# Prove the following series

1. Jun 5, 2014

### JasonHathaway

1. The problem statement, all variables and given/known data

Prove that, by putting x=0 x=∏ in $x^{2}=\frac{\pi^{2}}{3}+4 \sum\limits_{n=1}^\infty \frac{1}{n^{2}} cos(nx) cos(n \pi)$, that $\frac{\pi^{2}}{8}= \sum\limits_{n=1}^\infty \frac{1}{(2n+1)^{2}}$

3. The attempt at a solution

This a solved problem, I've understood the first two parts, and how the even elements of the series were eliminated, but what about $\frac{\pi^{2}}{6}$ and $\frac{\pi^{2}}{8}$?

Last edited: Jun 5, 2014
2. Jun 5, 2014

### Pranav-Arora

The answer is actually incorrect. The correct answer is $\frac{\pi^2}{8}-1$.
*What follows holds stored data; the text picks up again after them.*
| formula | space group | case | functional | remark | result |
|---|---|---|---|---|---|
| Ca2NI | R-3m | - | ML-r2SCAN | - | shear modulus 36.4 GPa |
| CaLa2ThN4 | I4/mmm | - | ML-r2SCAN | - | formation energy -1.57 eV atom⁻¹ |
| P42/mnm IrO2(110) on Fm-3m CdF2(111) | - | - | ML-r2SCAN+rVV10 with HSE06 band edges | this method failed a lab check | n-SBH 0.79 eV |
| Ru3Al on amorphous HfO2 | - | - | ML-r2SCAN | a learned potential made the glass; this method failed a lab check | effective work function 4.19 eV |
| TlBi(CO<sub>3</sub>)<sub>2</sub> | C2/c, No. 15 | neutral point defect V<sub>Bi</sub>, Bi-rich | ML-r2SCAN | - | energy of formation 6.43 eV |
| takedaite (tricalcium diborate) | - | point defect Ge<sub>B</sub>, at the allowed chemical potentials that minimize its formation energy | ML-r2SCAN with HSE06 band edges | further charges may be stable | ΔH<sub>f</sub> (E<sub>F</sub> = E<sub>VBM</sub> + E<sub>g</sub>/2) 2.09 eV |
| SrPd<sub>2</sub>In | Pna2<sub>1</sub>, No. 33 | paired In-on-Pd and Pd-on-In antisites, charge: 0 | ML-r2SCAN | - | ΔE for site exchange of a nearby atom pair 1.03 eV |
| Zn<sub>2</sub>Co<sub>5</sub>Cu<sub>3</sub>Ni<sub>10</sub> | P6/mmm, No. 191 | - | ML-r2SCAN | - | formation energy 0.01 eV atom⁻¹ |
| amorphous Hf60Ga26La14 oxide | - | - | ML-r2SCAN+rVV10 | a learned potential made the glass | formation energy -3.35 eV atom⁻¹ |
| Sc2(HPS3)3 | P-1 | - | ML-r2SCAN | - | high-frequency relative permittivity 4.66 |
| BaNi<sub>2</sub>Fe<sub>2</sub>N<sub>4</sub> | Pm, No. 6 | - | ML-HSE06 | - | predicted bandgap energy 0.60 eV |
| a-HfO<sub>2</sub>/crystalline Hf<sub>3</sub>ScN<sub>4</sub> interface, with 2 O/nm² at the interface | - | - | ML-r2SCAN | a learned potential made the glass; this method failed a lab check | effective work function 3.63 eV |
| a-AlSiON (31.7 at.% Al, 7.4 at.% Si, 57.8 at.% O and 3 at.% N) | - | - | ML-r2SCAN with HSE06's shift | a learned potential made the glass; this method failed a lab check | predicted Tauc optical gap 5.62 eV |
| AlP(001) contacted by Y<sub>3</sub>Au<sub>2</sub> | - | - | ML-r2SCAN with HSE06 band edges | this method failed a lab check | n-SBH 0.25 eV |
| Ta3BeGa2C3 | Ama2 | - | ML-r2SCAN | - | predicted bandgap energy 0.00 eV |
| AlK<sub>7</sub>Ga<sub>8</sub>O<sub>16</sub> | P1, No. 1 | (011) facet | ML-r2SCAN | - | surface energy γ 0.82 J m-2 |
| Mn<sub>4</sub>SeS<sub>3</sub> | P-43m, No. 215 | Mn diffusing interstitially, ion charge: 2, path: the easiest | ML-HSE06 on a learned potential's paths | - | migration energy ΔE<sub>m</sub> 0.95 eV |
| Mg<sub>24</sub>Cd<sub>4</sub>Sr<sub>3</sub>GeO<sub>32</sub> | I4/mmm, No. 139 | - | ML-r2SCAN+U | - | incompressibility 144 GPa |
| Sr<sub>3</sub>Al<sub>2</sub>Si<sub>10</sub>B<sub>38</sub>C | C2/m, No. 12 | (001) facet | ML-r2SCAN | - | surface energy γ 2.17 J m-2 |
| H3Mg7Zn2 | R-3m | - | ML-r2SCAN | - | incompressibility 48.4 GPa |
| KZn₂(BS₃)Cl₂ | R32, #155 | - | ML-TASK | - | predicted bandgap energy 4.93 eV |
| Pnnm CrB4(101) on I-42m Ag2ZnSnS4(001) | - | - | ML-r2SCAN+rVV10 with HSE06 band edges | this method failed a lab check | n-SBH 0.53 eV |
| Hf5ZrTa2Ir8Ru4 | R-3 | - | ML-r2SCAN | - | incompressibility 255 GPa |
| AgCd2GaS4 | Pmm2 | - | ML-HSEsol | - | low-frequency dielectric constant 8.6 |
| Tl(0001) coating on fluorite-structured SrF<sub>2</sub>(111) | - | - | ML-r2SCAN+rVV10 | this method failed a lab check | work of separation (WoS) 0.31 J m-2 |
| AgHgAl<sub>2</sub>S<sub>4</sub> | I-42m, No. 121 | point defect Ag<sub>Hg</sub>, at the allowed chemical potentials that minimize its formation energy | ML-r2SCAN with HSE06 band edges | further charges may be stable | ΔH<sub>f</sub> (E<sub>F</sub> = E<sub>VBM</sub> + E<sub>g</sub>/2) -0.05 eV |
| Al<sub>0.9375</sub>In<sub>0.0625</sub>N/In<sub>0.0625</sub>Al<sub>0.6875</sub>Ga<sub>0.25</sub>N interface on Al<sub>0.75</sub>Ga<sub>0.25</sub>N(0001) | - | - | ML-HSE06 + spin-orbit coupling | this method failed a lab check | valence band offset (first layer relative to the second layer) -0.23 eV |
| Ba2SnO4 | Pnma | (010) surface, from the bulk band edges | ML-HSE06 | - | valence band maximum below the vacuum level 6.46 eV |
| Au(111) on KMgF3(110) (cubic perovskite structure) | - | - | ML-r2SCAN+rVV10 | this method failed a lab check | work of separation (WoS) 0.43 J m-2 |
| BeSeO<sub>4</sub> (beryllium selenate) | Aea2, No. 41 | - | ML-HSE06 | - | predicted bandgap energy 6.01 eV |
| CaMgTiO<sub>4</sub> | Pnma, No. 62 | - | ML-r2SCAN | - | conduction-band effective mass 3.1 m₀ |
| CoTi<sub>4</sub>Se<sub>8</sub> | P-31m, No. 162 | - | ML-r2SCAN+rVV10 | - | ω<sub>p</sub> 2.05 eV |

Rewrite series 2 in the following way:
$$\frac{\pi^2}{3}=4\left(\left(\frac{1}{1^2}+\frac{1}{3^2}+\frac{1}{5^2}+\cdots \right)-\left(\frac{1}{2^2}+\frac{1}{4^2}+\frac{1}{6^2}+\cdots \right)\right)$$
$$\Rightarrow \frac{\pi^2}{3}=4\left(1+\sum_{n=1}^{\infty} \frac{1}{(2n+1)^2} -\frac{1}{2^2}\left(\frac{1}{1^2}+\frac{1}{2^2}+\frac{1}{3^2}+\cdots \right)\right)\,\,\,\,\,\,(*)$$
From (3), you have $\frac{\pi^2}{6}=\frac{1}{1^2}+\frac{1}{2^2}+\frac{1}{3^2}+\cdots$, put this in $(*)$ and you should be able to reach the correct answer.

3. Jun 5, 2014

### Joffan

You can turn the equation (2) into an expression for $\frac{\pi^2}{12}$ easily enough, and then $\frac{\pi^2}{12}+\frac{\pi^2}{6}=\dots$

(and I disagree with Pranav-Arora - $\frac{\pi^2}{8}$ is correct)

Edit - Ah I see now what Pranav-Arora meant - the final summation should run from n=0, otherwise, indeed, the LHS should be $\frac{\pi^2}{8}-1$

Last edited: Jun 5, 2014